No, I am not speaking for myself, or the fine university I attend here in Boston, but for the thousands of high school students in Massachusetts and elsewhere in the country whose historic, architecturally significant schools are being torn down and replaced with cookie cutter, strip mall like architecture constructed of cheap materials. One of my favorite things as a student has always been going on class fieldtrips. Visiting sites like Plimoth Plantation, Old Sturbridge Village and the Gilded Age mansions of Newport, Rhode Island sparked an early age interest in architectural history and preservation. I was fortunate to attend a beautiful historic school in Boston which has been adapted to meet the educational needs of the 21st century, in turn serving as a model for other historic schools across the state.
As a professional working in preservation, the demolition of historic schools has posed a tremendous challenge for communities and tax payers all over the country. In Massachusetts, Tim Cahill, the State Treasurer and Chairman of the Massachusetts School Building Authority (MSBA) has been imposing upon every tax payer one of the most ludicrous ideas in the state’s fiscal history. Towns like Wellesley and Norwood have all jumped on Cahill’s bandwagon and voted to demolish their historic schools and construct new ones based on the Model School Plan.
Mr. Cahill has made it his lifelong goal to “save” communities money by demolishing their historic schools. Of course, in the long run the costs of maintaining these schools will outweigh the benefits to communities further burdening the tax payer. According to the MSBA, the Model School Plan “effectively adapt[s] and re-use[s] the designs of successful, recently constructed high schools and incorporate[s] sustainable, “green” design elements when possible and will be flexible in educational programming spaces while encouraging community use.” Educational theories constantly change and what were once groundbreaking theories in one generation may be obsolete for the next. But really, is there a need to demolish a school simply because it may programmatically interfere with the needs of students in the 21st century?
If you are wondering how the Model School Plan works, let us consider this scenario: The new and supposedly better school is constructed in the “old” school’s playing fields over a short period of time (usually summer). When the new school is completed, the “old” school is then demolished and either converted to surface parking lot or playing fields.

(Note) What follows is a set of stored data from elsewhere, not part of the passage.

Co2SnPO7 (Cm)

The starting structure is that of Mn2VPO7 (Cm), with Mn replaced by Co, and V replaced by Sn.

Method
VASP relaxed the atoms and the lattice in PBE+U, with PBE PAW potentials (O, P, Co, Sn_d), a 520 eV cutoff, Gaussian smearing of 0.05 eV, U = 3.32 eV on Co d and 5×5×2 k-points along the computed cell's own vectors. r2SCAN was run once at that geometry, with no U, from the same starting spins. The spins are collinear and spin–orbit coupling is left out, so no moment has an orbital part. An atom's moment is the part within a sphere round it, so the atoms' moments needn't add up to the cell's. In a test, such moments on V to Ni lay typically 0.2 to 0.4 μB from measured ordered moments. In a test, a search of spin orders like the one below ended with antiparallel spins for three in four known antiferromagnets, and with parallel ones for seven in eight ferromagnets.

Computing times, on virtual CPUs of a shared Intel Xeon server
Method | k-points | Work | Runs | Total CPU time
PBE+U (VASP) | 5×5×2 | 1 cell of 22 atoms, relaxed | 18 | 11 h
r2SCAN (VASP) | 5×5×2 | 1 cell of 22 atoms, fixed geometry | 1 | 62 min
A total includes any relaxation, mostly from another method's geometry, and further runs for band edges, spin states, other properties or references, whose cells and meshes can differ.

A machine-learned potential finds that the relaxed structure, once disturbed, distorts and gains about 20 meV per atom or more. The atoms moved far, or the cell changed much in shape, as it relaxed. So its bonds may not be those of the starting structure. In a metal, r2SCAN tends to overstate moments. The PBE+U formation energy is against the pure elements, each relaxed by the same method but with no U on Co. It includes the fitted corrections of Wang et al. (2021) that the Materials Project uses: −0.687 eV for each O and −1.638 eV for each Co. In a test on known compounds, such values lay typically 0.05 eV per atom from measured enthalpies, and over 0.18 in one case of ten. It doesn't show whether the crystal is stable against other compounds.

Structure
The crystal is monoclinic (Cm). Its 22-atom cell in JSON:
{"lattice_angstrom": [[-3.308, -4.0344, 0.2277], [-3.308, 4.0344, 0.2277], [-3.8163, 0.0, -10.0139]], "species": ["O", "O", "O", "O", "O", "O", "O", "O", "O", "O", "O", "O", "O", "O", "P", "P", "Co", "Co", "Co", "Co", "Sn", "Sn"], "fractional": [[0.1281, 0.1281, 0.6813], [0.0241, 0.0241, 0.947], [0.7691, 0.7691, 0.655], [0.2009, 0.5845, 0.7655], [0.5845, 0.2009, 0.7655], [0.7245, 0.4047, 0.995], [0.4047, 0.7245, 0.995], [0.6281, 0.6281, 0.1813], [0.5241, 0.5241, 0.447], [0.2691, 0.2691, 0.155], [0.7009, 0.0845, 0.2655], [0.0845, 0.7009, 0.2655], [0.2245, 0.9047, 0.495], [0.9047, 0.2245, 0.495], [0.0051, 0.0051, 0.5734], [0.5051, 0.5051, 0.0734], [0.2897, 0.8843, 0.8416], [0.8843, 0.2897, 0.8416], [0.7897, 0.3843, 0.3416], [0.3843, 0.7897, 0.3416], [0.4694, 0.4694, 0.639], [0.9694, 0.9694, 0.139]]}

Spin moments in μB, in the same order of atoms:
PBE+U: 0.04 0.16 0.00 0.22 0.22 0.05 0.05 −0.04 −0.16 0.00 −0.22 −0.22 −0.05 −0.05 −0.01 0.01 2.94 2.94 −2.94 −2.94 0.00 0.00
r2SCAN: −0.05 −0.19 0.00 −0.24 −0.24 −0.06 −0.06 0.05 0.19 0.00 0.24 0.24 0.06 0.06 0.01 −0.01 −2.90 −2.90 2.91 2.91 0.00 0.00

Results
Property | Method and value
Net spin moment of the 22-atom cell | PBE+U gives 0.00 μB, r2SCAN gives 0.01 μB
Formation energy | PBE+U gives −1.924 eV/atom
Volume | PBE+U gives 12.47 Å³ per atom

In PBE+U the state given has antiparallel spins that cancel, and no gap or one of under 0.1 eV. Its spins started with sizes of 0.6 μB on Co. The cell was doubled to hold this order. The crystal was first relaxed from a start with parallel spins, and two other patterns of signs were then tried at that geometry. The lower lay 5 meV per atom of Co below the first state, so it was relaxed in its turn and is the one given. The first had parallel spins, with a net moment of 14.00 μB for this cell. So small a difference leaves the true order open. The relaxation kept the symmetry of the atoms and their starting spins. Any distortions of under 0.02 Å were then averaged out.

The Model School Plan has many faults, one of them is that it ignores the possibility of either finding a re-use for the historic school or incorporating new technology to improve the quality of education. Most likely, Mr. Cahill has never heard of the phrase “the greenest building is the one that is already built” coined by Carl Elefante of Quinn Evans Architects and Director of Sustainable Design and a Principal in the Washington, DC office. Preservationists, architects and those concerned with sustainability and architecture live and practice by this mantra and if Mr. Cahill has heard it before. Demolishing a “historic” school or an architecturally significant building to build a “green” one, is not being sustainable.
The success of the new Model School design is also debatable. While schools continue to fall one after the other, like a domino sculpture, studies on the effectiveness of the Model School Plan have yet to surface. Towns have been blindfolded and have voted to adopt Cahill’s absurd ideas without really knowing what they are getting themselves into. Do people really think that demolishing a building is done at no costs to the town, state, country or environment? Adopting the Model School Plan only spells many future problems for our towns and cities, not to mention the deep holes in our tax payer’s pockets.
The schools that have already been built in Massachusetts under the Model School Plan are NOT good models for other schools to follow. These schools are as architecturally uninspiring as a course in economics was to me back in college. The new buildings look like a CVS, Stop and Shop, Wal-Mart or a Target in contrast to the masterpieces that have been demolished or will be demolished in their place.
Shame on Wellesley for voting to demolish their International Style high school designed in 1938 by the internationally acclaimed firm of Perry Dean Shaw and Hepburn and shame on Norwood for voting to demolish their strikingly beautiful Colonial Revival school designed by the town’s leading architect. Massachusetts has already lost several architecturally significant schools including Auburn High School, but can we afford to lose one more?